The default publish-safety and retire-safety are set to 3600 seconds.
They are meant to delay rollovers to deal with unforeseen events. I
don't think you need to change them unless you have a good reason to do so.


> PS: My registrar says they check CDS/CDNSKEY once a day.  Do you
> think that’s reasonable ?  I certainly appreciate them being
> cognizant/careful of too much load on their systems with too many
> frequent checks, but a day seems long to me...

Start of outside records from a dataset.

Simulation summary

Hf3Sc2YC3N3 (Cm, #8) by TM (remark: doubtful: it includes the strain energy of another functional's geometry) → excess enthalpy over a mechanical mixture of C2/m YSc2Hf3N6 and C2/m YSc2Hf3C6 -101.6 meV per atom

V2SiO4 in Pnma, #62, element: V | harmonic phonons in HSE06 (as a correction to r2SCAN's, with PBEsol+U's Born charges) | root-mean-square displacement of V along one axis at 0 K by HSE06: 0.0396 Å | root-mean-square displacement of V along one axis at 298 K by HSE06: 0.065 Å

Sr4ZrN4 (P-1) / r2SCAN / net magnetic moment μ: 0.00 Bohr magnetons per atom
Y₂Te₅ (Cmcm, orthorhombic) / r2SCAN / net magnetic moment μ: 0.00 Bohr magnetons per atom
GdAg₃ (Pmmn, orthorhombic) / r2SCAN / net magnetic moment μ: 0.00 Bohr magnetons per atom
Cs₃OI (Pm3̄m, cubic) / r²SCAN+rVV10 / net magnetic moment μ: 0.00 Bohr magnetons per atom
First-principles data

HSE06 run on full-Heusler Co2FeSi, uniaxial strain ∥ [001]: -2.4% finished: volume = 11.0 Å³ per atom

KSK rollovers are meant to happen infrequently, so once a day seems
reasonable to me.

Note that you would still have to check the parent when the DS has
changed. The DS may be published and withdrawn automatically in the
parent zone if your registar polls the CDS/CDNSKEY, but BIND by default
does not check whether the DS has actually been published.

Either check it manually, or scripted, and use "rndc dnssec -checkds" to
signal BIND that a certain DS has been published or withdrawn.

Or set up a "parental-agents" in your named.conf, that is a server that
BIND will use to query the DS RRset to fully automate the KSK rollover.